Either way, as time goes on it is clear that less and less of his fellow Primates are prepared to extend that trust, Dr Mouneer Anis being the latest example. However, the heart of the problem for the orthodox is this - suspending judgement in this context is not to do with their personal opinions, but with what has been held through the centuries and reaffirmed as recently as 1998 by the Lambeth Conference to be the judgement of Scripture (despite Resolution 1.10 being assiduously spun to give a basis for the spurious 'listening process).

This becomes clearer when Rowan Williams goes on to explain the 'simpler sense of three-dimensionality which just reminds us that the other we meet is the person he or she is, not the person we have created in our fantasies.

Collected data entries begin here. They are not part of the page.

Relaxed point defects in BaLu2Se4 (Pnma)

Each is one defect in a periodic cell, named by the atoms that it adds and removes. Nearby atoms may have rearranged, and its site needn't be the most stable one. Unless it was free, the lattice is the bulk crystal's, which may come from another functional.

Se in place of one Ba atom (Ba11Lu24Se49, charge -2), loosely relaxed in r2SCAN:
84
Lattice="0 -12.3621 0 -12.6883 0 0 0 0 -14.9248" pbc="T T T"
Se -4.821 -11.29 -14.578
Se -4.812 -7.181 -14.558
Se -4.869 -3.112 -14.527
Se -1.065 -11.299 -13.865
Se -1.076 -7.182 -13.81
Se -1.07 -3.109 -13.84
Lu -7.376 -11.313 -13.476
Lu -7.371 -7.187 -13.468
Lu -7.399 -3.075 -13.47
Lu -11.917 -1 -13.369
Lu -11.913 -9.264 -13.344
Lu -11.907 -5.155 -13.271
Se -10.095 -11.323 -12.604
Se -10.089 -7.203 -12.574
Se -10.113 -3.074 -12.59
Ba -3.291 -9.259 -12.508
Ba -3.317 -5.14 -12.475
Ba -3.311 -1.011 -12.514
Se -6.68 -9.252 -11.722
Se -6.696 -5.131 -11.708
Se -6.689 -1.013 -11.724
Se -0.322 -9.271 -10.737
Se -0.331 -5.14 -10.705
Se -0.33 -1.013 -10.749
Ba -9.648 -9.262 -9.953
Ba -9.648 -5.136 -9.951
Ba -9.654 -1.017 -9.961
Se -3.761 -11.32 -9.894
Se -3.75 -7.198 -9.859
Se -3.75 -3.074 -9.862
Lu -5.563 -9.268 -9.096
Lu -5.556 -5.133 -9.108
Lu -5.562 -1.005 -9.095
Lu -1.06 -11.325 -8.938
Lu -1.021 -7.234 -8.947
Lu -1.019 -3.053 -8.95
Se -7.435 -11.32 -8.62
Se -7.428 -7.186 -8.646
Se -7.427 -3.082 -8.638
Se -11.14 -11.322 -7.894
Se -11.124 -7.191 -7.875
Se -11.125 -3.087 -7.869
Se -1.564 -9.271 -7.149
Se -1.565 -5.154 -7.11
Se -1.553 -1.018 -7.146
Se -5.268 -9.258 -6.379
Se -5.246 -5.149 -6.361
Se -5.265 -1.012 -6.377
Lu -11.709 -9.278 -6.024
Lu -11.676 -5.153 -6.027
Lu -11.693 -0.986 -6.03
Lu -7.111 -7.224 -5.898
Lu -7.095 -3.052 -5.891
Lu -7.05 -11.314 -5.836
Se -8.964 -9.248 -5.211
Se -8.942 -5.132 -5.153
Se -8.946 -1.028 -5.178
Ba -3.036 -7.388 -4.988
Ba -3.036 -2.988 -5.045
Se -12.282 -11.311 -4.27
Se -12.358 -7.204 -4.262
Se -12.363 -3.073 -4.275
Se -6.034 -7.175 -3.259
Se -5.989 -3.075 -3.256
Se -3.05 -0.21 -3.319
Se -6.292 -11.23 -3.184
Ba -9.369 -7.244 -2.553
Ba -9.463 -11.318 -2.513
Ba -9.329 -3.062 -2.527
Se -2.571 -5.151 -2.393
Se -2.641 -9.141 -2.2
Lu -0.939 -11.346 -1.807
Lu -0.581 -3.297 -1.673
Lu -0.778 -7.242 -1.641
Lu -5.309 -0.945 -1.58
Lu -5.376 -9.244 -1.517
Lu -5.315 -5.129 -1.496
Se -2.517 -1.381 -1.32
Se -11.644 -9.289 -1.172
Se -11.607 -1.054 -1.195
Se -11.487 -5.24 -1.09
Se -7.95 -9.233 -0.366
Se -7.906 -5.144 -0.42
Se -7.898 -1.014 -0.401

Se in place of one Ba atom (Ba11Lu24Se49, charge -4), relaxed in r2SCAN:
84
Lattice="0 -12.3621 0 -12.6883 0 0 0 0 -14.9248" pbc="T T T"
Se -4.819 -11.275 -14.612
Se -4.823 -7.193 -14.557
Se -4.857 -3.156 -14.529
Se -1.069 -11.331 -13.91
Se -1.041 -7.193 -13.761
Se -0.954 -3.213 -13.654
Lu -7.368 -11.347 -13.522
Lu -7.359 -7.202 -13.462
Lu -7.367 -3.076 -13.498
Lu -11.914 -9.305 -13.373
Lu -11.912 -1.021 -13.347
Lu -11.84 -5.2 -13.246
Ba -3.265 -1.062 -12.671
Se -10.085 -11.344 -12.595
Se -10.061 -3.089 -12.563
Ba -3.27 -9.287 -12.544
Se -10.06 -7.256 -12.537
Ba -3.302 -5.167 -12.487
Se -6.665 -9.283 -11.732
Se -6.686 -5.142 -11.706
Se -6.668 -1.018 -11.747
Se -0.315 -9.288 -10.727
Se -0.287 -5.183 -10.653
Se -0.316 -1.03 -10.725
Ba -9.644 -1.036 -9.956
Se -3.747 -11.345 -9.934
Ba -9.647 -9.281 -9.944
Se -3.745 -7.218 -9.869
Ba -9.636 -5.157 -9.935
Se -3.737 -3.092 -9.898
Lu -5.551 -9.293 -9.112
Lu -5.539 -5.143 -9.1
Lu -5.547 -1.027 -9.137
Lu -1.058 -11.346 -8.932
Lu -1.021 -7.236 -8.913
Lu -1.024 -3.091 -8.924
Se -7.418 -7.201 -8.663
Se -7.423 -3.102 -8.653
Se -7.43 -11.334 -8.637
Se -11.136 -11.338 -7.89
Se -11.125 -7.203 -7.853
Se -11.12 -3.106 -7.859
Se -1.546 -1.041 -7.154
Se -1.571 -9.287 -7.141
Se -1.584 -5.147 -7.067
Se -5.276 -9.248 -6.4
Se -5.214 -5.138 -6.357
Se -5.294 -1.028 -6.437
Lu -11.717 -9.297 -6.015
Lu -11.701 -5.144 -5.994
Lu -11.695 -1.018 -6.012
Lu -7.097 -7.205 -5.911
Lu -7.065 -3.064 -5.892
Lu -7.049 -11.316 -5.832
Se -8.976 -9.235 -5.247
Se -8.943 -5.134 -5.158
Se -8.949 -1.041 -5.197
Ba -3.033 -7.405 -4.932
Ba -2.983 -2.625 -4.717
Se -12.31 -11.34 -4.283
Se -12.355 -7.215 -4.249
Se -12.335 -3.082 -4.213
Se -3.343 -11.947 -3.726
Se -6.039 -7.159 -3.27
Se -5.999 -3.056 -3.257
Se -6.527 -11.148 -3.167
Ba -9.583 -11.335 -2.47
Ba -9.37 -7.263 -2.548
Ba -9.34 -3.054 -2.512
Se -2.551 -5.163 -2.367
Lu -1.265 -11.503 -1.994
Se -2.635 -9.019 -2.047
Lu -5.133 -0.786 -1.802
Lu -5.368 -9.252 -1.56
Lu -0.729 -7.202 -1.596
Lu -5.283 -5.114 -1.495
Lu -0.636 -3.249 -1.501
Se -2.551 -1.512 -1.322
Se -11.661 -9.282 -1.178
Se -11.625 -1.077 -1.156
Se -11.454 -5.23 -1.063
Se -7.95 -9.231 -0.355
Se -7.891 -5.161 -0.426
Se -7.824 -1.021 -0.445

Se in place of one Ba atom (Ba11Lu24Se49, charge -1, atomic moments summing to 0.7 μB), loosely relaxed in r2SCAN:
84
Lattice="0 -12.3621 0 -12.6883 0 0 0 0 -14.9248" pbc="T T T"
Se -4.828 -11.312 -14.556
Se -4.813 -7.176 -14.542
Se -4.836 -3.083 -14.534
Se -1.09 -11.313 -13.872
Se -1.096 -3.088 -13.861
Se -1.079 -7.188 -13.798
Lu -7.391 -7.19 -13.462
Lu -7.39 -11.305 -13.446
Lu -7.399 -3.092 -13.447
Lu -11.931 -1.001 -13.359
Lu -11.933 -9.275 -13.329
Lu -11.922 -5.152 -13.267
Se -10.105 -11.322 -12.606
Se -10.102 -7.211 -12.596
Se -10.115 -3.077 -12.594
Ba -3.298 -9.269 -12.48
Ba -3.311 -5.141 -12.455
Ba -3.309 -1.005 -12.475
Se -6.692 -9.25 -11.723
Se -6.7 -5.142 -11.706
Se -6.702 -1.022 -11.721
Se -0.336 -9.28 -10.729
Se -0.337 -5.147 -10.71
Se -0.344 -1.026 -10.746
Ba -9.664 -9.266 -9.962
Ba -9.661 -5.15 -9.955
Ba -9.672 -1.025 -9.97
Se -3.767 -11.326 -9.871
Se -3.751 -7.205 -9.845
Se -3.756 -3.085 -9.845
Lu -5.57 -9.26 -9.098
Lu -5.57 -5.144 -9.099
Lu -5.582 -1.018 -9.105
Lu -1.058 -11.34 -8.927
Lu -1.018 -7.237 -8.941
Lu -1.019 -3.068 -8.946
Se -7.447 -3.098 -8.652
Se -7.447 -11.321 -8.64
Se -7.441 -7.199 -8.628
Se -11.129 -11.332 -7.88
Se -11.115 -7.211 -7.861
Se -11.119 -3.097 -7.857
Se -1.552 -9.283 -7.139
Se -1.57 -5.16 -7.097
Se -1.548 -1.035 -7.142
Se -5.267 -9.269 -6.384
Se -5.247 -5.154 -6.353
Se -5.283 -1.036 -6.399
Lu -11.707 -9.29 -6.02
Lu -11.679 -5.169 -6.015
Lu -11.69 -1.006 -6.033
Lu -7.046 -11.334 -5.9
Lu -7.1 -7.235 -5.878
Lu -7.108 -3.07 -5.907
Se -8.93 -1.023 -5.155
Se -8.927 -9.287 -5.149
Se -8.941 -5.144 -5.149
Ba -3.024 -7.384 -4.982
Ba -3.04 -3 -5.028
Se -12.36 -3.077 -4.265
Se -12.273 -11.335 -4.246
Se -12.335 -7.221 -4.24
Se -3.042 -0.004 -3.663
Se -5.993 -3.058 -3.25
Se -6.013 -11.311 -3.226
Se -6.008 -7.191 -3.243
Ba -9.43 -11.332 -2.523
Ba -9.354 -7.234 -2.535
Ba -9.356 -3.075 -2.537
Se -2.562 -5.136 -2.365
Se -2.622 -9.107 -2.153
Lu -0.887 -11.253 -1.785
Lu -0.596 -3.257 -1.655
Se -2.614 -1.199 -1.677
Lu -0.747 -7.205 -1.623
Lu -5.326 -9.216 -1.463
Lu -5.302 -5.127 -1.501
Lu -5.456 -1.013 -1.456
Se -11.616 -9.287 -1.155
Se -11.63 -1.028 -1.184
Se -11.494 -5.203 -1.09
Se -7.919 -9.262 -0.392
Se -7.891 -5.14 -0.412
Se -7.97 -1.021 -0.369

Se in place of one Ba atom (Ba11Lu24Se49, charge -3, atomic moments summing to 0.6 μB), relaxed in r2SCAN:
84
Lattice="0 -12.3621 0 -12.6883 0 0 0 0 -14.9248" pbc="T T T"
Se -4.815 -11.282 -14.595
Se -4.818 -7.184 -14.553
Se -4.852 -3.113 -14.547
Se -1.077 -11.327 -13.892
Se -1.059 -7.196 -13.78
Se -0.991 -3.178 -13.735
Lu -7.368 -11.332 -13.5
Lu -7.367 -7.19 -13.46
Lu -7.372 -3.071 -13.489
Lu -11.917 -9.296 -13.36
Lu -11.914 -1.019 -13.353
Lu -11.866 -5.184 -13.258
Se -10.089 -11.337 -12.597
Se -10.074 -7.24 -12.551
Se -10.079 -3.084 -12.578
Ba -3.28 -1.043 -12.598
Ba -3.281 -9.274 -12.522
Ba -3.305 -5.146 -12.485
Se -6.672 -9.266 -11.726
Se -6.685 -5.132 -11.708
Se -6.672 -1.015 -11.736
Se -0.321 -9.282 -10.731
Se -0.306 -5.164 -10.675
Se -0.324 -1.02 -10.734
Ba -9.65 -1.028 -9.959
Se -3.753 -11.334 -9.914
Ba -9.65 -9.272 -9.946
Se -3.746 -7.206 -9.863
Ba -9.642 -5.147 -9.942
Se -3.743 -3.079 -9.88
Lu -5.555 -9.28 -9.103
Lu -5.545 -5.135 -9.103
Lu -5.556 -1.012 -9.112
Lu -1.059 -11.337 -8.93
Lu -1.02 -7.235 -8.927
Lu -1.021 -3.071 -8.933
Se -7.42 -7.191 -8.651
Se -7.435 -11.322 -8.635
Se -7.426 -3.091 -8.649
Se -11.138 -11.333 -7.887
Se -11.125 -7.198 -7.86
Se -11.122 -3.096 -7.858
Se -1.571 -9.278 -7.14
Se -1.575 -5.144 -7.081
Se -1.555 -1.032 -7.147
Se -5.271 -9.254 -6.386
Se -5.227 -5.134 -6.356
Se -5.286 -1.014 -6.405
Lu -11.716 -9.29 -6.017
Lu -11.687 -5.149 -6.005
Lu -11.705 -1.003 -6.014
Lu -7.1 -7.21 -5.899
Lu -7.084 -3.053 -5.894
Lu -7.063 -11.312 -5.844
Se -8.972 -9.236 -5.23
Se -8.941 -5.133 -5.154
Se -8.953 -1.032 -5.184
Ba -3.036 -7.38 -4.965
Ba -3.016 -2.829 -4.869
Se -12.297 -11.325 -4.27
Se -12.358 -7.213 -4.252
Se -12.348 -3.082 -4.238
Se -3.222 -12.239 -3.562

The priest from Forward in Faith finds himself going to a woman priest for spiritual counsel because he has recognised an authenticity in her ministry from which he can be enriched...'

It is not entirely clear if that specific example is real or imaginary, but be that as it may, 'the person he or she is' clearly includes their beliefs and this is where the destabilisation inherent in '3D' Anglicanism becomes clear. If a person who believes that same sex relationships are incompatible with the sovereign authority of Scripture in the Church is called nonetheless to suspend judgement, that person is no longer being recognised as 'the person he or she is'.

Paradoxically, the plea for 'three dimensionality' actually diminishes such a person as it tries to seduce them into a relativistic fantasy in which truth and falsehood can co-exist. The continuing tragedy of TEC illustrates the reality. False teaching has its own dynamic; it drives out the faithful as syncretism subverts the whole Christian tradition. But in Rowan Williams' version of 3D the ACNA looks like a member of the same family as TEC, even if initially a rather distant relative.